# Math Help - Another seemingly simple integral

1. ## Another seemingly simple integral

The definite integral from -1/2 to 1/2 of 9/the square root of 1-x^2 dx

I don't even know where to begin in this one. Finding the antiderivative of that seems impossible...

2. $\int_{-1/2}^{1/2}{\frac{9}{\sqrt{1-x^{2}}}\,dx}=2\int_{0}^{1/2}{\frac{9}{\sqrt{1-x^{2}}}\,dx}.$

Look at a table of integrals, that primitive is the arcsin function.

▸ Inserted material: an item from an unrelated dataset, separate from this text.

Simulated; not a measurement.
{"reaction": "AlCl2(NEtMe) → AlCl(NEtMe) + Cl", "what": "Loss of Cl from dichloro(ethylmethylamido)aluminium as a radical, in the gas", "ligands": {"NEtMe": "ethylmethylamido"}, "about": "Each species is calculated as one uncharged molecule in vacuum, in its lowest form found, whatever its form in a real solid, liquid or vapour. Molecules are chosen to fill series, and some have never been made.", "series": ["Loss of Cl from MCl2(NEtMe) as a radical, in the gas", "Loss of X from Al(NEtMe)X2 as a radical, in the gas", "Loss of Cl from AlCl2Z as a radical, in the gas"], "method": {"program": "The DFT code, in Gaussian basis sets, with all electrons and scalar relativity (X2C).", "structures": "Shapes, conformers and spins were searched with the learned potential OrbMol-v2. The lowest few of each spin were then relaxed in PBE0-D3(BJ), which also gave the harmonic vibrations. That used x2c-TZVPPall on C and H, and the energies' basis on other atoms.", "energies": "Single points on those structures, each with a search for lower electronic states, in x2c-TZVPPall (quadruple zeta from K on) with added diffuse functions, and with no counterpoise correction. Open shells are unrestricted, and so is a singlet where that lowers it. Each species has the spin that is lowest in ωB97M-V, which is the main method. ωB97M(2) is a double hybrid.", "CCSD(T)": "On restricted Hartree–Fock orbitals, in x2c-TZVPPall, plus MP2's change on going to x2c-QZVPPall with added diffuse functions. Hf to Hg instead have cc-pwCVTZ-PP and cc-pwCVQZ-PP, with core potentials. The valence is correlated, with any shells just under it, and the rest is frozen. It isn't extrapolated to a complete basis.", "thermal_terms": "An ideal gas at 1 bar, of rigid rotors with PBE0-D3(BJ)'s unscaled harmonic vibrations. The entropy of modes under about 100 cm⁻¹ is damped by Grimme's formula. Only one conformer counts, so entropies and free energies of floppy molecules are rough. All the methods share these terms, and the spin–orbit shift.", "charges_and_bond_orders": "Intrinsic charges and spin populations come from the DFT code's own form of intrinsic atomic orbitals, and bond orders are Wiberg–Mayer indices in similar orbitals.", "spin_orbit_coupling": "Only degenerate radicals' first-order lowering is counted, from their PBE0 orbitals, or for a free atom from the DFT code's built-in PBE atom."}, "check_against_measurements": "This reaction counts as unchecked, as the check had too few cases like it. On 36 measured main-group bond enthalpies (nearly all to H, halogens or alkyls, and none of them to Ga or In), ωB97M-V is off by a mean of 10 kJ/mol (3.1%), and passes the marks that were set beforehand.", "check_of_the_search": "Of 139 random reactions that were searched again, with 2.5 times the effort and other random starts, 0 of 263 species and 2 of 32 saddles came out over 4 kJ/mol lower. The largest fall in a barrier was 41 kJ/mol (13%). The reaction enthalpies moved by a mean of 0.1 kJ/mol (0.04%). That leaves out 1 whose repeat hadn't ended.", "products_less_reactants": {"enthalpy_at_298_K_kJ_per_mol": {"ωB97M-V": 505.4, "PBE0-D3(BJ)": 481.1, "r²SCAN-D4": 484.1, "ωB97M(2)": 494.5, "CCSD(T)": 492.9}, "agreement": "The 5 values agree on its sign. They span 24 kJ/mol, or 5% of ωB97M-V's.", "its_parts_kJ_per_mol": {"ωB97M-V electronic energy": 513.3, "spin–orbit shift": -3.7, "PBE0-D3(BJ) zero-point energy": -6.4, "heating to 298 K": 2.2}, "PBE0-D3(BJ)_entropy_at_298_K_J_per_mol_K": 130, "ωB97M-V_Gibbs_energy_at_1_bar_kJ_per_mol": {"298 K": 467, "500 K": 440, "700 K": 412}, "D3(BJ)_dispersion's_part_of_PBE0's_value_kJ_per_mol": 5.5}, "the_broken_bond_in_PBE0-D3(BJ)": {"ligand": "Cl", "distances_Å": {"Al–Cl": 2.085}, "bond_order": 0.94, "relaxed_force_constant_N_per_m": 265, "ligand's_intrinsic_charge_e": -0.37, "ligand's_Bader_charge_e": -0.82, "electronic_energy_to_part_the_unrelaxed_fragments_kJ_per_mol": 491, "their_relaxation_afterwards_kJ_per_mol": {"the rest": -3, "the ligand": 0}}, "ceilings_on_the_rate": {"method": "A rough ceiling, as no path was searched: the equilibrium constant, times the rate at which the two products would rejoin if every collision of hard spheres 5 Å across did so, and at most kT/h. A barrier to rejoining, a change of spin or the need to line up makes the real rate lower, perhaps by powers of ten. It's the forward rate alone, in the high-pressure limit, so a small molecule at a reactor's pressure can be far slower, and a surface far faster. The rates aren't checked against measurements, and an error of 10 kJ/mol changes one 8-fold at 300 °C. The methods share their entropies, whose error can be tenfold too, and isn't in the spread.", "200 °C": {"log10_of_the_rate_per_s": {"ωB97M-V": -39.1, "PBE0-D3(BJ)": -36.4, "r²SCAN-D4": -36.7, "ωB97M(2)": -37.9, "CCSD(T)": -37.7}, "spread_across_methods_in_powers_of_ten": 2.7, "in_ωB97M-V": {"set_by": "the products' parting", "ΔH_kJ_per_mol": 506, "log10_of_the_prefactor_of_exp(−ΔH/RT)_per_s": 16.7}}, "300 °C": {"log10_of_the_rate_per_s": {"ωB97M-V": -29.3, "PBE0-D3(BJ)": -27.1, "r²SCAN-D4": -27.4, "ωB97M(2)": -28.3, "CCSD(T)": -28.2}, "spread_across_methods_in_powers_of_ten": 2.2, "in_ωB97M-V": {"set_by": "the products' parting", "ΔH_kJ_per_mol": 506, "log10_of_the_prefactor_of_exp(−ΔH/RT)_per_s": 16.7}}, "400 °C": {"log10_of_the_rate_per_s": {"ωB97M-V": -22.5, "PBE0-D3(BJ)": -20.6, "r²SCAN-D4": -20.8, "ωB97M(2)": -21.6, "CCSD(T)": -21.5}, "spread_across_methods_in_powers_of_ten": 1.9, "in_ωB97M-V": {"set_by": "the products' parting", "ΔH_kJ_per_mol": 505, "log10_of_the_prefactor_of_exp(−ΔH/RT)_per_s": 16.7}}}, "species": [{"species": "AlCl2(NEtMe)", "name": "dichloro(ethylmethylamido)aluminium", "formula": "C3H8AlCl2N", "spin": "singlet", "starts_relaxed": {"by the learned potential": 32, "by DFT, until clearly higher": 1}, "in_PBE0-D3(BJ)": {"bonds_to_the_centre": [{"ligand": "Cl", "count": 2, "distances_Å": {"Al–Cl": 2.085}, "bond_order": 0.94, "relaxed_force_constant_N_per_m": 265, "ligand's_intrinsic_charge_e": -0.37}, {"ligand": "NEtMe", "count": 1, "distances_Å": {"Al–N": 1.752}, "bond_order": 0.91, "relaxed_force_constant_N_per_m": 421, "ligand's_intrinsic_charge_e": -0.35}], "angles_degrees": {"Cl–Al–Cl": [119], "Cl–Al–N": [120]}, "centre's_charge_e": {"intrinsic": 1.08, "Bader": 2.4}, "dipole_moment_D": 2.38, "highest_filled_level_eV": -6.84, "orbital_gap_eV": 6.0, "zero_point_energy_kJ_per_mol": 300.5, "entropy_at_298_K_J_per_mol_K": 417, "strongest_harmonic_infrared_bands_[cm⁻¹,km/mol]": [[610, 177], [699, 56], [1051, 106], [1217, 84], [3000, 128]], "atoms_Å": "Al 0.000 0.000 0.000; Cl -1.113 1.007 -1.447; Cl 0.095 0.775 1.933; C 3.128 -2.164 0.328; C 1.629 -2.226 0.569; N 0.841 -1.484 -0.399; C 0.817 -2.075 -1.720; H 3.402 -2.584 -0.641; H 3.660 -2.730 1.095; H 3.479 -1.130 0.362; H 1.413 -1.839 1.568; H 1.300 -3.275 0.566; H 0.459 -3.112 -1.676; H 1.806 -2.085 -2.190; H 0.148 -1.519 -2.378"}}, {"species": "AlCl(NEtMe)", "name": "chloro(ethylmethylamido)aluminium", "formula": "C3H8AlClN", "spin": "doublet", "⟨S²⟩_in_ωB97M-V": 0.751, "starts_relaxed": {"by the learned potential": 32, "by DFT, until clearly higher": 3}, "in_PBE0-D3(BJ)": {"bonds_to_the_centre": [{"ligand": "Cl", "count": 1, "distances_Å": {"Al–Cl": 2.124}, "bond_order": 0.96, "relaxed_force_constant_N_per_m": 219, "ligand's_intrinsic_charge_e": -0.38}, {"ligand": "NEtMe", "count": 1, "distances_Å": {"Al–N": 1.78}, "bond_order": 0.97, "relaxed_force_constant_N_per_m": 365, "ligand's_intrinsic_charge_e": -0.32}], "angles_degrees": {"Cl–Al–N": [116]}, "centre's_charge_e": {"intrinsic": 0.7, "Bader": 1.61}, "centre's_intrinsic_spin_population": 0.87, "dipole_moment_D": 2.72, "highest_filled_level_eV": -5.93, "orbital_gap_eV": 3.43, "zero_point_energy_kJ_per_mol": 294.1, "entropy_at_298_K_J_per_mol_K": 382, "strongest_harmonic_infrared_bands_[cm⁻¹,km/mol]": [[498, 86], [1186, 67], [1278, 66], [2975, 61], [2992, 146]], "atoms_Å": "Al 0.000 0.000 0.000; Cl 1.925 -0.086 -0.893; C -2.528 -0.054 1.757; C -1.291 -0.478 2.517; N -0.087 -0.462 1.717; C 1.073 -0.874 2.478; H -2.721 -0.715 0.908; H -3.404 -0.084 2.407; H -2.432 0.967 1.377; H -1.159 0.178 3.390; H -1.445 -1.489 2.923; H 1.971 -0.855 1.861; H 1.239 -0.211 3.337; H 0.951 -1.893 2.867"}}, {"species": "Cl", "name": "chlorine atom", "formula": "Cl", "smiles": "[Cl]", "spin": "doublet", "⟨S²⟩_in_ωB97M-V": 0.752}], "run_times": ["search over shapes, conformers and spins, with the learned potential OrbMol-v2, 2 runs (14 to 15 atoms): 72 to 100 s each on 4 vCPUs (AMD EPYC).", "PBE0-D3(BJ) relaxations and vibrations, in the DFT code (15 atoms): 92 s on 8 vCPUs (AMD EPYC).", "single points in four functionals, with PBE0's charges and bond orders, in the DFT code (15 atoms): 61 s on 8 vCPUs (AMD EPYC).", "PBE0-D3(BJ) relaxations and vibrations, in the DFT code, 2 runs (1 to 14 atoms): 5 to 298 s each on 4 vCPUs (AMD EPYC, Intel Xeon).", "single points in four functionals, with PBE0's charges and bond orders, in the DFT code, 2 runs (1 to 14 atoms): 7 to 98 s each on 4 vCPUs (AMD EPYC, Intel Xeon).", "CCSD(T) in a triple-zeta basis, and MP2 in a quadruple-zeta one, in the DFT code, 2 runs (14 to 15 atoms): 223 to 306 s each on 16 vCPUs (AMD EPYC, Intel Xeon).", "CCSD(T) in a triple-zeta basis, and MP2 in a quadruple-zeta one, in the DFT code (1 atoms): 4 s on 4 vCPUs (AMD EPYC).", "PBE0-D3(BJ) single points of the two unrelaxed fragments, in the DFT code (14 atoms): 6 s on 4 vCPUs (AMD EPYC)."]}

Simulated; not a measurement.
{"material": "amorphous Ga₀.₇Zr₀.₃O₁.₄₁N₀.₁₆ on GaN", "family": "amorphous insulators on GaN and silicon carbide", "design": {"channel": "GaN", "host": "Ga", "guest": "Zr", "share": 0.3, "nitrogen": 0.1}, "what": "one periodic stack of amorphous Ga₀.₇Zr₀.₃O₁.₄₁N₀.₁₆ and GaN(0001), with two interfaces", "formula": "Ga152Zr14H18N128O73", "method": "Quenched from the melt with the learned potential PET-MAD, and partly relaxed in r²SCAN with the channel's inner planes held. The barriers use this stack's line-up, HSE06 edges for the channel, and dielectric-dependent PBE0 edges for the vibrating glass. The channel is two mirrored halves, whose backs are capped with hydrogen and face each other across a gap.", "check_against_measurements": {"summary": "Barriers for holes were compared with 18 photoemission values from three groups, mostly of simple oxides on GaN. A change of insulator within one group's values was 0.63 eV off, against 1.03 eV for predicting no change, but among the metal oxides alone it was hardly better than predicting no change. Barriers for electrons failed the same check (1.6 eV off, no better than no change), and oxynitrides, the interface's own dipole and the other properties are unchecked.", "properties": {"barrier for holes": {"bar": "missed, with an error in a change of 0.63 eV, where 0.5 was allowed and predicting no change gives 1.03", "least_change_taken_as_resolved": "0.65 eV"}}, "failed": {"barrier for electrons": "an error in a change of 1.63 eV, against a bar of 0.50 and 1.60 for predicting no change"}}, "known_limit": "Against 12 measured cases on GaN and SiC, ten of this method's conduction edges were within about 0.8 eV, as often high as low. MgO's was about 3 eV too low, and that of an oxide of Al and Ti 1.5 eV too high. So a change in the barrier for electrons between insulators was no better than predicting none.", "caveats": ["By our own rule, a cell is partly crystallised if its cations' strongest Bragg peak is over half a perfect crystal's. Glassy ones have 0.15 to 0.4 of it, and some lie between.", "The hybrid's gaps of these glasses can miss those of real films by about 2 eV either way. Silica's is 9.9 eV against a measured 8.9 (Afanas'ev and Stesmans, 2000), and MgO's barriers on GaN are 2.3 eV for holes and 0.1 for electrons, against a measured 1.2 and 2.8 (Supardan and colleagues, 2019)."], "against_photoemission": "This very pair wasn't compared. In the check's Ga₂O₃ on GaN, the insulator's conduction edge over the channel's valence edge is 0.38 eV below one group's measured value, and the barrier for holes is within 0.1 eV of one group's measured value. Nitrogen moves the valence edge, and this design may miss by another amount.", "quench_ps": 14.1, "partly_crystallised": false, "strongest_bragg_peak_of_the_cations": 0.303, "barriers_ev": {"electrons": 1.167, "holes": 0.371}, "r2scan_gap_at_one_k_point_ev": 1.807, "largest_force_left_ev_angstrom": 0.065, "structure_from_learned_potential": {"lattice_angstrom": [[9.567, 5.524, 0.0], [-9.567, 5.524, 0.0], [0.0, 0.0, 46.595]], "sites_fractional": [["Ga", 0.0067, 0.5003, 0.6002], ["Ga", 0.1719, 0.8345, 0.6028], ["Ga", 0.0038, 0.0029, 0.6003], ["Ga", 0.1735, 0.3364, 0.6006], ["Ga", 0.3388, 0.6724, 0.6027], ["Ga", 0.3391, 0.1684, 0.6022], ["Ga", 0.5051, 0.5026, 0.601], ["Ga", 0.6729, 0.8377, 0.6018], ["Ga", 0.506, 0.0015, 0.6024], ["Ga", 0.6724, 0.3357, 0.6007], ["Ga", 0.8373, 0.67, 0.6006], ["Ga", 0.8426, 0.1708, 0.604], ["N", 0.1705, 0.6692, 0.5883], ["N", 0.3382, 0.0011, 0.5887], ["N", 0.1732, 0.1692, 0.5878], ["N", 0.3394, 0.506, 0.5882], ["N", 0.5064, 0.8368, 0.5882], ["N", 0.5046, 0.335, 0.5879], ["N", 0.6704, 0.6699, 0.5879], ["N", 0.8374, 0.0036, 0.5881], ["N", 0.6745, 0.1686, 0.5889], ["N", 0.8394, 0.5027, 0.588], ["N", 0.0055, 0.835, 0.5882], ["N", 0.0059, 0.3345, 0.5877], ["Ga", 0.1675, 0.6674, 0.5464], ["Ga", 0.334, 0.0001, 0.5467], ["Ga", 0.1678, 0.1671, 0.5462], ["Ga", 0.3341, 0.5014, 0.5464], ["Ga", 0.5008, 0.8338, 0.5466], ["Ga", 0.5002, 0.3332, 0.5462], ["Ga", 0.6669, 0.6673, 0.5462], ["Ga", 0.8334, 0.0007, 0.5464], ["Ga", 0.668, 0.1664, 0.5468], ["Ga", 0.834, 0.5002, 0.5461], ["Ga", 0.0011, 0.8335, 0.5463], ["Ga", 0.0001, 0.3327, 0.5462], ["N", 0.0, 0.5, 0.5327], ["N", 0.1667, 0.8333, 0.5327], ["N", 0.0, 0.0, 0.5327], ["N", 0.1667, 0.3333, 0.5327], ["N", 0.3333, 0.6667, 0.5327], ["N", 0.3333, 0.1667, 0.5327], ["N", 0.5, 0.5, 0.5327], ["N", 0.6667, 0.8333, 0.5327], ["N", 0.5, 0.0, 0.5327], ["N", 0.6667, 0.3333, 0.5327], ["N", 0.8333, 0.6667, 0.5327], ["N", 0.8333, 0.1667, 0.5327], ["Ga", 0.0, 0.5, 0.4907], ["Ga", 0.1667, 0.8333, 0.4907], ["Ga", 0.0, 0.0, 0.4907], ["Ga", 0.1667, 0.3333, 0.4907], ["Ga", 0.3333, 0.6667, 0.4907], ["Ga", 0.3333, 0.1667, 0.4907], ["Ga", 0.5, 0.5, 0.4907], ["Ga", 0.6667, 0.8333, 0.4907], ["Ga", 0.5, 0.0, 0.4907], ["Ga", 0.6667, 0.3333, 0.4907], ["Ga", 0.8333, 0.6667, 0.4907], ["Ga", 0.8333, 0.1667, 0.4907], ["N", 0.1667, 0.6667, 0.4769], ["N", 0.3333, 1.0, 0.4769], ["N", 0.1667, 0.1667, 0.4769], ["N", 0.3333, 0.5, 0.4769], ["N", 0.5, 0.8333, 0.4769], ["N", 0.5, 0.3333, 0.4769], ["N", 0.6667, 0.6667, 0.4769], ["N", 0.8333, 1.0, 0.4769], ["N", 0.6667, 0.1667, 0.4769], ["N", 0.8333, 0.5, 0.4769], ["N", 0.0, 0.8333, 0.4769], ["N", 1.0, 0.3333, 0.4769], ["Ga", 0.1667, 0.6667, 0.4349], ["Ga", 0.3333, 1.0, 0.4349], ["Ga", 0.1667, 0.1667, 0.4349], ["Ga", 0.3333, 0.5, 0.4349], ["Ga", 0.5, 0.8333, 0.4349], ["Ga", 0.5, 0.3333, 0.4349], ["Ga", 0.6667, 0.6667, 0.4349], ["Ga", 0.8333, 1.0, 0.4349], ["Ga", 0.6667, 0.1667, 0.4349], ["Ga", 0.8333, 0.5, 0.4349], ["Ga", 0.0, 0.8333, 0.4349], ["Ga", 1.0, 0.3333, 0.4349], ["N", 0.0, 0.5, 0.4212], ["N", 0.1667, 0.8333, 0.4212], ["N", 0.0, 0.0, 0.4212], ["N", 0.1667, 0.3333, 0.4212], ["N", 0.3333, 0.6667, 0.4212], ["N", 0.3333, 0.1667, 0.4212], ["N", 0.5, 0.5, 0.4212], ["N", 0.6667, 0.8333, 0.4212], ["N", 0.5, 0.0, 0.4212], ["N", 0.6667, 0.3333, 0.4212], ["N", 0.8333, 0.6667, 0.4212], ["N",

3. Originally Posted by Krizalid
$\int_{-1/2}^{1/2}{\frac{9}{\sqrt{1-x^{2}}}\,dx}=2\int_{0}^{1/2}{\frac{9}{\sqrt{1-x^{2}}}\,dx}.$

Look at a table of integrals, that primitive is the arcsin function.
I know that, but what did you just do knowing that? Where did the 2 come from and why did the -1/2 just disappear? And I know that 1/the sq root of 1-x^2 but it's a 9 not a 1, so where does this come into play?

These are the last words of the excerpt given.